I'm not saying there's never a use case for a proxy to do health checks, TLS ter...

mahmoudimus · on Jan 15, 2018

For those who do not know what ECMP means, I found this blog post helpful: https://blog.talentica.com/2016/12/09/hash-based-ecmp-load-b...

tl;dr -- ECMP means Equal Cost Multi-Path

packetslave · on Jan 15, 2018

off the top of my head:

* non-equal-cost loadbalancing (give the Skylake boxes 25% more traffic than the Broadwell boxes)

* ECMP doesn't know anything about service health, so what happens when one app server out of 10 gets wedged and stops responding to requests?

* TLS termination on the proxy means you limit what machines need to hold your private keys.

* what if you want to load-balance or direct traffic based on something other than a 5-tuple hash?

* ECMP doesn't scale very well. Not all that long ago, at $DAYJOB, we had scalability problems because a certain large network vendor couldn't do more than 8 next hops for a single prefix.

_jbez · on Jan 16, 2018

I agree with all that you said except the scaling limits of ECMP. We have boxes that support 64 ECMP destination and I've seen others mention 256: https://youtu.be/ciClZdwHelU

packetslave · on Jan 16, 2018

Nice to hear things have gotten better. 8 and 16 next-hop limits were very common a few years ago, especially on devices that you'd use as a top-of-rack switch.

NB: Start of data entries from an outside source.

PBE+D3(BJ) predicts that NiAs-type BaO (P63/mmc) (-0.5% biaxial strain in the (0001) plane) has an energy relative to the unstrained cell of 0.593 meV/atom and a mean in-plane stress, positive in tension of -0.811 GPa.
r²SCAN+rVV10 gives Sc$_{2}$Ge$_{2}$Se$_{2}$S$_{3}$ (P3m1, #156) (-0.5% biaxial strain in the (0001) plane) an energy relative to the unstrained cell of 0.454 meV/atom and a mean in-plane stress, positive in tension of -0.672 GPa.
MACE-MPA-0 (machine-learned potential) predicts that the tantalum niobium carbide TaNbC$_{2}$ (R$\bar{3}$m, #166) (+1.5% uniaxial strain along [0001]) has an energy relative to the unstrained cell of 3.265 meV/atom and a uniaxial stress, positive in tension of 6.167 GPa.
MEAM (force field) predicts that B2 MnNi (+1.2% biaxial strain in the (110) plane) (remark: not the ground state) has an energy relative to the unstrained cell of 2.311 meV/atom and a mean in-plane stress, positive in tension of 2.556 GPa.
GFN1-xTB (tight binding) predicts that the indium gallium aluminum nitride In$_{4}$Ga$_{3}$AlN$_{8}$ (P3m1, #156) (-1.5% biaxial strain in the (11-20) plane, other dimensions held) has an energy relative to the unstrained cell of 4.521 meV/atom and a mean in-plane stress, positive in tension of -3.337 GPa.
r²SCAN predicts that the indium oxide In$_{2}$O$_{3}$ (R$\bar{3}$, #148) (+5.4% shear strain between [0001] and [11-20]) has an energy relative to the unstrained cell of 6.264 meV/atom and a shear stress of 2.747 GPa.
GFN1-xTB (tight binding) predicts that zinc-blende AlP (F-43m) (+1.12% shear strain between [110] and [001]) has an energy relative to the unstrained cell of 0.411 meV/atom and a shear stress of 0.546 GPa.
PET-OMat-S (machine-learned potential) predicts that the Fe-Co-Pt-Ni compound FeCoPtNi (Pmmm, #47) (+1.6% biaxial strain in the (010) plane) has an energy relative to the unstrained cell of 4.154 meV/atom and a mean in-plane stress, positive in tension of 3.255 GPa.
MACE-MPA-0+D3(BJ) (machine-learned potential) gives stannite-type Cu$_{2}$HgSnSe$_{4}$ (+2.25% shear strain between [001] and [110]) an energy relative to the unstrained cell of 0.899 meV/atom and a shear stress of 0.527 GPa.
GGA-PBEsol gives ZnGeN$_{2}$ (R$\bar{3}$m, #166) (+1.5% biaxial strain in the (10-10) plane) an energy relative to the unstrained cell of 5.531 meV/atom and a mean in-plane stress, positive in tension of 5.995 GPa.
PET-OMAD-S (machine-learned potential) predicts that elpasolite Cs2LiLaCl6 (Fm-3m) (+0.75% shear strain between [001] and [110]) has an energy relative to the unstrained cell of -1.136 meV/atom and a shear stress of -0.201 GPa.
MACE-MPA-0 (machine-learned potential) gives Ti5Ga4 (P63/mcm) (+3% uniaxial strain along [0001], other dimensions held) an energy relative to the unstrained cell of 9.105 meV/atom and a uniaxial stress, positive in tension of 5.842 GPa.
r²SCAN+rVV10 predicts that InGaSeTe (P$\bar{3}$m1, #164) (+2% biaxial strain in the (0001) plane, other dimensions held) has an energy relative to the unstrained cell of 6.123 meV/atom and a mean in-plane stress, positive in tension of 1.649 GPa.
GFN1-xTB (tight binding) gives the cobalt nickel silicide CoNi$_{3}$Si$_{8}$ (Pmmm, #47) (+2% biaxial strain in the (001) plane) an energy relative to the unstrained cell of 4.981 meV/atom and a mean in-plane stress, positive in tension of 2.546 GPa.
rigid-ion Morse (force field) predicts that the magnesium zinc tin oxide MgZnSn$_{2}$O$_{6}$ (Pm, #6) (+1.5% uniaxial strain along [010]) has an energy relative to the unstrained cell of 0.797 meV/atom and a uniaxial stress, positive in tension of 1.489 GPa.
r²SCAN gives monoclinic K$_{2}$SnBr$_{6}$ (-1% biaxial strain in the (001) plane) an energy relative to the unstrained cell of 0.328 meV/atom and a mean in-plane stress, positive in tension of -0.126 GPa.
PET-OMAD-S (machine-learned potential) gives the cadmium mercury telluride Cd$_{2}$HgTe$_{3}$ (I$\bar{4}$m2, #119) (-2.4% biaxial strain in the (001) plane, other dimensions held) an energy relative to the unstrained cell of 11.18 meV/atom and a mean in-plane stress, positive in tension of -2.303 GPa.
GGA-PBE gives GeSi3O8 (Cmmm) (-2.25% uniaxial strain along [010], other dimensions held) (remark: doubtful) an energy relative to the unstrained cell of 7.817 meV/atom.
r²SCAN predicts that the cadmium mercury selenide CdHgSe$_{2}$ (R3m, #160) (-1% biaxial strain in the (0001) plane) has an energy relative to the unstrained cell of 1.661 meV/atom and a mean in-plane stress, positive in tension of -0.846 GPa.
GGA-PBE predicts that thortveitite-type Mg$_{2}$As$_{2}$O$_{7}$ (+2% uniaxial strain along [100]) has an energy relative to the unstrained cell of 1.347 meV/atom and a uniaxial stress, positive in tension of 1.851 GPa.
BLYP gives Heusler LiIrGa$_{2}$ (+3% biaxial strain in the (001) plane) (remark: doubtful) an energy relative to the unstrained cell of 5.170 meV/atom.
PET-OMat-S (machine-learned potential) gives L12 AuCu3 (Pm-3m) (+1.6% biaxial strain in the (001) plane) an energy relative to the unstrained cell of 2.208 meV/atom and a mean in-plane stress, positive in tension of 1.560 GPa.
SevenNet-0 (machine-learned potential) predicts that 19H-SiC (P3m1, #156) (-0.5% biaxial strain in the (10-10) plane) has an energy relative to the unstrained cell of 0.692 meV/atom and a mean in-plane stress, positive in tension of -2.131 GPa.
RPBE predicts that the hafnium titanium oxide HfTiO$_{4}$ (I$\bar{4}$m2, #119) (+3% uniaxial strain along [001], other dimensions held) has an energy relative to the unstrained cell of 6.965 meV/atom and a uniaxial stress, positive in tension of 5.859 GPa.
PBE+D3(BJ) gives the zirconium platinum sulfide ZrPtS$_{4}$ (C2/m, #12) (+1.5% biaxial strain in the (100) plane) an energy relative to the unstrained cell of 3.613 meV/atom and a mean in-plane stress, positive in tension of 1.973 GPa.
MACE-MPA-0+D3(BJ) (machine-learned potential) gives NbOI$_{2}$ (C2, #5) (-1% uniaxial strain along [001]) an energy relative to the unstrained cell of 0.598 meV/atom and a uniaxial stress, positive in tension of -0.701 GPa.
GGA-PBE gives the cadmium zinc oxide CdZn$_{3}$O$_{4}$ (Cm, #8) (+2.25% biaxial strain in the (001) plane) an energy relative to the unstrained cell of 6.192 meV/atom and a mean in-plane stress, positive in tension of 3.404 GPa.
SevenNet-0 (machine-learned potential) gives SnGe$_{3}$O$_{8}$ (C2/m, #12) (-0.5% biaxial strain in the (001) plane) an energy relative to the unstrained cell of 0.509 meV/atom and a mean in-plane stress, positive in tension of -1.562 GPa.
GGA-PBE predicts that a 2D form of gallium sulfide GaS (+2.4% biaxial strain in its plane) has an energy relative to the unstrained cell of 9.114 meV/atom and a mean in-plane stress, positive in tension of 2.173 N/m.
DFT-LDA predicts that Mg$_{3}$SeTe$_{2}$ (Imm2, #44) (+2.25% biaxial strain in the (010) plane) has an energy relative to the unstrained cell of 5.834 meV/atom and a mean in-plane stress, positive in tension of 1.497 GPa.
PET-OMat-S (machine-learned potential) predicts that the lithium iron nitride Li$_{3}$FeN$_{2}$ (Ibam, #72) (-2.4% uniaxial strain along [010]) has an energy relative to the unstrained cell of 3.536 meV/atom and a uniaxial stress, positive in tension of -5.226 GPa.
rigid-ion Morse (force field) gives pyrophanite (MnTiO3) (R-3) (+1.12% shear strain between [1-100] and [11-20]) an energy relative to the unstrained cell of 0.399 meV/atom and a shear stress of 1.013 GPa.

ECMP still has some scaling challenges, IMHO, since each destination host still needs to peer with the upstream switch over BGP (unless you do some cleverness).

devonkim · on Jan 15, 2018

I don't understand, Google uses ECMP in Maglev [1]. Is there something specific about Maglev that makes their usage of ECMP viable while the scenarios that you encountered were poor fits?

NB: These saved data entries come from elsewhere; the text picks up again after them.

{"formula": "SrCa3O4", "sg": "Pm-3m", "xc": "r²SCAN", "density [g/cm³]": 3.834, "mean distance to the nearest neighbour [Å]": 2.451, "lattice constant a [Å]": 4.901, "mean distance from Sr to its 6 nearest neighbours [Å]": 2.451, "mean distance from Ca to its 6 nearest neighbours [Å]": 2.451}
{"formula": "Cl6 Cs1 La1 Na2", "sg": "R3", "xc": "r²SCAN", "density [g/cm³]": 2.865, "mean distance to the nearest neighbour [Å]": 2.839, "lattice constant a [Å]": 7.340, "lattice constant c [Å]": 19.77, "mean distance from the Cl site to its 3 nearest neighbours [Å]": 2.819}
{"formula": "Al1 Ba1 Sc1", "sg": "I4/mmm", "xc": "r²SCAN", "density [g/cm³]": 3.513, "mean distance to the nearest neighbour [Å]": 3.136, "lattice constant a [Å]": 5.008, "lattice constant c [Å]": 15.78, "mean distance from the Sc site to its 4 nearest neighbours [Å]": 2.918}
{"formula": "B1 C1 K1", "sg": "P63/mmc", "xc": "r²SCAN", "density [g/cm³]": 2.964, "mean distance to the nearest neighbour [Å]": 2.052, "lattice constant a [Å]": 2.857, "lattice constant c [Å]": 9.815, "mean distance from the K site to its 18 nearest neighbours [Å]": 2.923}
{"formula": "O3 Sc2", "sg": "C2/m", "xc": "r²SCAN", "density [g/cm³]": 3.809, "mean distance to the nearest neighbour [Å]": 2.032, "lattice constant b [Å]": 3.152, "lattice constant c [Å]": 6.754, "β of the conventional cell [°]": 107.2, "mean distance from the Sc site to its first shell of neighbours [Å]": 2.103, "lab value": "O3 Sc2 (cubic, Ia-3): density 3.864 g/cm³ (298 K)"}
{"formula": "O2 Y1", "sg": "C2/m", "xc": "GGA-PBEsol", "density [g/cm³]": 5.297, "mean distance to the nearest neighbour [Å]": 1.980, "lattice constant a [Å]": 6.705, "lattice constant b [Å]": 3.718, "lattice constant c [Å]": 6.120, "β of the conventional cell [°]": 96.42}
{"formula": "Ag1 Ti1 Zr1", "sg": "P4/mmm", "xc": "r²SCAN", "density [g/cm³]": 7.132, "mean distance to the nearest neighbour [Å]": 2.928, "lattice constant a [Å]": 3.121, "lattice constant c [Å]": 11.80, "mean distance from the Ag site to its first shell of neighbours [Å]": 2.991}
{"formula": "Cl3 O1 W1", "sg": "Cmcm", "xc": "r²SCAN+rVV10", "density [g/cm³]": 4.602, "mean distance to the nearest neighbour [Å]": 2.153, "lattice constant b [Å]": 6.072, "lattice constant c [Å]": 6.046, "mean distance from Cl to its nearest neighbour [Å]": 2.349}
{"formula": "Nb3C2", "sg": "P-3m1", "xc": "r²SCAN", "density [g/cm³]": 7.684, "mean distance to the nearest neighbour [Å]": 2.174, "lattice constant a [Å]": 3.165, "lattice constant c [Å]": 7.539, "mean distance from the Nb site to its first shell of neighbours [Å]": 2.207}
{"formula": "NiAs-type AlAs", "sg": "P63/mmc", "xc": "r²SCAN", "density [g/cm³]": 4.680, "mean distance to the nearest neighbour [Å]": 2.625, "lattice constant a [Å]": 3.751, "lattice constant c [Å]": 5.934, "shortest distance from Al to another atom [Å]": 2.625, "lab value": "AlAs (F-43m): density 3.73 g/cm³ (300 K)"}
{"formula": "Ag1 Ga2 Pt2", "sg": "P-3m1", "xc": "r²SCAN", "density [g/cm³]": 12.34, "mean distance to the nearest neighbour [Å]": 2.528, "lattice constant a [Å]": 4.361, "lattice constant c [Å]": 5.208, "mean distance from the Ag site to its 6 nearest neighbours [Å]": 2.730}
{"formula": "hexagonal Na3Sb", "sg": "P63/mmc", "xc": "GGA-PBEsol", "density [g/cm³]": 2.754, "mean distance to the nearest neighbour [Å]": 3.101, "lattice constant a [Å]": 5.306, "lattice constant c [Å]": 9.435, "mean distance from the Na site to its first shell of neighbours [Å]": 3.369, "lab value": "density 2.67 g/cm³ (hexagonal, calculated density), a = 5.366 Å"}
{"formula": "Zr4P2Se3S", "sg": "Pm", "xc": "r²SCAN+D3(BJ)", "density [g/cm³]": 5.272, "mean distance to the nearest neighbour [Å]": 2.628, "lattice constant a [Å]": 6.433, "lattice constant b [Å]": 3.716, "lattice constant c [Å]": 9.413, "β of the conventional cell [°]": 103.1}
{"formula": "F1 K3 Te1", "sg": "Pm-3m", "xc": "r²SCAN", "density [g/cm³]": 3.017, "mean distance to the nearest neighbour [Å]": 2.846, "lattice constant a [Å]": 5.256, "mean distance from the K site to its 2 nearest neighbours [Å]": 2.628, "lab value": "a = 5.255 Å (powder X-ray diffraction)"}
{"formula": "InAl2P2N", "sg": "Imm2", "xc": "r²SCAN", "density [g/cm³]": 3.710, "mean distance to the nearest neighbour [Å]": 2.098, "lattice constant a [Å]": 3.770, "lattice constant b [Å]": 11.06, "lattice constant c [Å]": 5.254, "mean distance from the N site to its 4 nearest neighbours [Å]": 2.068}
{"formula": "Ga1 O4 Ta1", "sg": "C2/m", "xc": "r²SCAN", "density [g/cm³]": 7.008, "mean distance to the nearest neighbour [Å]": 1.888, "lattice constant a [Å]": 12.49, "lattice constant b [Å]": 3.803, "lattice constant c [Å]": 6.598, "β of the conventional cell [°]": 107.9}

[1] https://research.google.com/pubs/pub44824.html

packetslave · on Jan 15, 2018

Maglev is a network load balancer that operates at L3/L4. ECMP on the upstream routers spreads traffic for a VIP across a pool of Maglevs, but the Maglev itself does more complicated backend selection.

Envoy is an L7 proxy, so it's the moral equivalent of the Google GFE (which, conveniently enough, is the next layer of load balancing behind Maglev for most Google services).